> [What you will do]
1. Check each statement against the passage on small-town nostalgia in television below. Reply yes if it agrees and no if it does not, and quote the deciding words exactly.
(a) Fargo and True Detective were the first shows to reduce rural life to a trope.
(b) The Andy Griffith Show was filmed in the 1960s.
(c) The Andy Griffith Show debuted on NBC.
2. Using the passage on small-town nostalgia in television below, answer these:
(a) Which two by-gone genres are named in parentheses?
(b) Who wrote an essay on the false, flat history of small towns and nostalgia films?
(c) What decade's atmosphere did the Andy Griffith Show cultivate?

:: Passage

It’s hard to tell if the shows
ignore the march of culture and technology as an homage to the by-gone genres they
recall (noir, pulp fiction) or whether those genres provide Hawley and
Pizzolatto an opportunity to slip out of our networked and interconnected world
for a moment, providing a bit of space and quiet to map out their ideas. Either
way, it’s hard not to identify a flattening at work. Still, it’s not as if Fargo or True Detective
are the first shows to reduce small-town and rural life to one-dimensionality
or to a trope. Indeed, twenty-five years before Frederic Jameson wrote his
essay on the false, flat history of small towns and nostalgia films, the Andy
Griffith Show
was providing America with a weekly window into a "time gone
by" via Mayberry, North Carolina. Though it was filmed in, and ostensibly took
place in, the 1960s, Griffith himself has explained that the show consciously
catered to a nostalgia for times past, cultivating an 1930s-ish atmosphere. This is the endless reservoir of our
nostalgia. The Andy Griffith Show has
been on the air (in some form) since it debuted on CBS in 1961, and audiences continue
to watch it today out of nostalgia for a time that the show itself sought to
escape via an even deeper nostalgia.

::::
:: Recorded information

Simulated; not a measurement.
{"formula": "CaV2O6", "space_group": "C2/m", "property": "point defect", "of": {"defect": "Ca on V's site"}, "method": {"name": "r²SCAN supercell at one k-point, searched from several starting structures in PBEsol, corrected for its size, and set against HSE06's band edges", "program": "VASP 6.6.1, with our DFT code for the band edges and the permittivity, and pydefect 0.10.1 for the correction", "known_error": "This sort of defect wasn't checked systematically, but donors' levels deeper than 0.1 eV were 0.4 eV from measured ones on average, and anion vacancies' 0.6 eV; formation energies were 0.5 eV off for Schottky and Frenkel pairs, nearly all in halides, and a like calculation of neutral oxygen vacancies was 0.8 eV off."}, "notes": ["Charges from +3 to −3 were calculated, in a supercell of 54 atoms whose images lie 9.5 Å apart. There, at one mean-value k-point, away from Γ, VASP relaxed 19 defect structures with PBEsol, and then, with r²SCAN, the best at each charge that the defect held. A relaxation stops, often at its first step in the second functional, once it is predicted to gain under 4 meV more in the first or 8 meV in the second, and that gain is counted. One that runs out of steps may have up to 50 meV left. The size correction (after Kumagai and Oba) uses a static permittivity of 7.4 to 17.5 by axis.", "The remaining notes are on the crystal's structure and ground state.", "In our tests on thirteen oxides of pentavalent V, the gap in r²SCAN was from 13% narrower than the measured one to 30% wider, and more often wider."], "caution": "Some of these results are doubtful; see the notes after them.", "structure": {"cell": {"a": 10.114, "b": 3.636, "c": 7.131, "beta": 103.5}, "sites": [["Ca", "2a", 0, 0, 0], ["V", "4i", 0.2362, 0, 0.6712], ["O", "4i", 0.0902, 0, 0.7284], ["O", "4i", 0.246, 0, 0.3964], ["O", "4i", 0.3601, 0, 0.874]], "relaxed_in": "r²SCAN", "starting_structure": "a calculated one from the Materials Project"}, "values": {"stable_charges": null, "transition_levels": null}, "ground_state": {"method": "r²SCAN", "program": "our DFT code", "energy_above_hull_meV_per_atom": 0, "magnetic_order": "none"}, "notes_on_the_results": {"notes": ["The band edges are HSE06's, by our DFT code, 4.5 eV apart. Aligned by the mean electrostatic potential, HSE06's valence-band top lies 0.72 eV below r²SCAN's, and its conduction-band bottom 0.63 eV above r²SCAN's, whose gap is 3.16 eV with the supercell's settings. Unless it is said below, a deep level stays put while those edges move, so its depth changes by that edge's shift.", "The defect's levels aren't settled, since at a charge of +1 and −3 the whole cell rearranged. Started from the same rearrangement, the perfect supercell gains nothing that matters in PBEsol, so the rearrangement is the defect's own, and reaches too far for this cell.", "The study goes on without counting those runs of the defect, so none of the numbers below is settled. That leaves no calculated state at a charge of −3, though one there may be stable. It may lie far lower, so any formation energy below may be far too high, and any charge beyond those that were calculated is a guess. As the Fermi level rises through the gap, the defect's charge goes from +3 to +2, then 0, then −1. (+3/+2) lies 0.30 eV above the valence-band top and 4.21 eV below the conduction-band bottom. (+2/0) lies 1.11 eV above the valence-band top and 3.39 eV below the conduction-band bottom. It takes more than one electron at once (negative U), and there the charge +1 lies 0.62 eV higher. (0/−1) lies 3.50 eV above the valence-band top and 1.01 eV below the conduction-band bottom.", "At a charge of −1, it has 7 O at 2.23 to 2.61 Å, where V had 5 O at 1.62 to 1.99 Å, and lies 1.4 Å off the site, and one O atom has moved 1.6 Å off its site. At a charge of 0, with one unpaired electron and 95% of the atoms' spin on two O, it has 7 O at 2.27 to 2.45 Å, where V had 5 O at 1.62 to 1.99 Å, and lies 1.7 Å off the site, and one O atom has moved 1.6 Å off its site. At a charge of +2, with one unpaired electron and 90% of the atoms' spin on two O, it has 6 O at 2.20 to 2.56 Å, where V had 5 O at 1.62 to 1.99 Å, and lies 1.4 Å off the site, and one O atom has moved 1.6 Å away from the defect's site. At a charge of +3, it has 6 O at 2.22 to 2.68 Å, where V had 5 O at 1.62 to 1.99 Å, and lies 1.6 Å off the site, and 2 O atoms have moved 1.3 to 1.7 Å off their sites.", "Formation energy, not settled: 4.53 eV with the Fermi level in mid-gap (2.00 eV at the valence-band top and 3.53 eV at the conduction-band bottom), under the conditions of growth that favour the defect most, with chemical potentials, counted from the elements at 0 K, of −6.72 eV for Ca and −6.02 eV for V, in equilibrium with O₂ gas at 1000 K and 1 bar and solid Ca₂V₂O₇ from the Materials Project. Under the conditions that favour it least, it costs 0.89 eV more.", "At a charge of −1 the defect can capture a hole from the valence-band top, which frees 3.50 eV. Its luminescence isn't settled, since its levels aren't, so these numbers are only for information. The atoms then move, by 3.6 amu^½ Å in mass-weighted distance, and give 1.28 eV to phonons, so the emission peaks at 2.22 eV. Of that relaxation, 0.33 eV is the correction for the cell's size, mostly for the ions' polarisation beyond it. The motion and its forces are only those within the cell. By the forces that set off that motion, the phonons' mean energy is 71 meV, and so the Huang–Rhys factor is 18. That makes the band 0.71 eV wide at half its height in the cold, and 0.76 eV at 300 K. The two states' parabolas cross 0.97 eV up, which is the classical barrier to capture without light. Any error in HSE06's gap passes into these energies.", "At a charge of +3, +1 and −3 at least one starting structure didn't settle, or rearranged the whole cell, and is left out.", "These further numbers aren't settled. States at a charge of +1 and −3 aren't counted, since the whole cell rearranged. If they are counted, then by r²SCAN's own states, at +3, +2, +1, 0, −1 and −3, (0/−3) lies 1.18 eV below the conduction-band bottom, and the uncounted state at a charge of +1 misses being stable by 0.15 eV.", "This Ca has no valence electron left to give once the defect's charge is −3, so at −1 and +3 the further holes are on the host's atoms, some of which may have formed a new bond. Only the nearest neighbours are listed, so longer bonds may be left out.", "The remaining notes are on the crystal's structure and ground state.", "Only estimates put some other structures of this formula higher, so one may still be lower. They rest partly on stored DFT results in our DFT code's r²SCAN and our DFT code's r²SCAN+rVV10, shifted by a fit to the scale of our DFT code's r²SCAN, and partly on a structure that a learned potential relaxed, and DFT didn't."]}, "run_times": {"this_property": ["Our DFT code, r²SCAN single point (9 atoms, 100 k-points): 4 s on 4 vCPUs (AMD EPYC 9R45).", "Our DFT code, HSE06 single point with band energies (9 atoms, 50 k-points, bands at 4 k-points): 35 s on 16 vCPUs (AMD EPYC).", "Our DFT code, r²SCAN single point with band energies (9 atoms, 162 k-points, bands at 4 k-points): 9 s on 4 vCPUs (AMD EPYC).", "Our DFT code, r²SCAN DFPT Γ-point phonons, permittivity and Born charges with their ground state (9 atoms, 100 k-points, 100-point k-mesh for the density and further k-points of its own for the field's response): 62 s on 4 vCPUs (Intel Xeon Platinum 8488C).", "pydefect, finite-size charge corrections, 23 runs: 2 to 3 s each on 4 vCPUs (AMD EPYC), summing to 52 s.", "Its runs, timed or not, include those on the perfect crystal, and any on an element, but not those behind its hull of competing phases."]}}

::::

> [Exercise results]
1.
(a) No: "it’s not as if Fargo or True Detective are the first shows to reduce small-town and rural life to one-dimensionality or to a trope"
(b) Yes: "it was filmed in, and ostensibly took place in, the 1960s"
(c) No: "it debuted on CBS in 1961"

2.
(a) Noir and pulp fiction
(b) Frederic Jameson
(c) A 1930s-ish atmosphere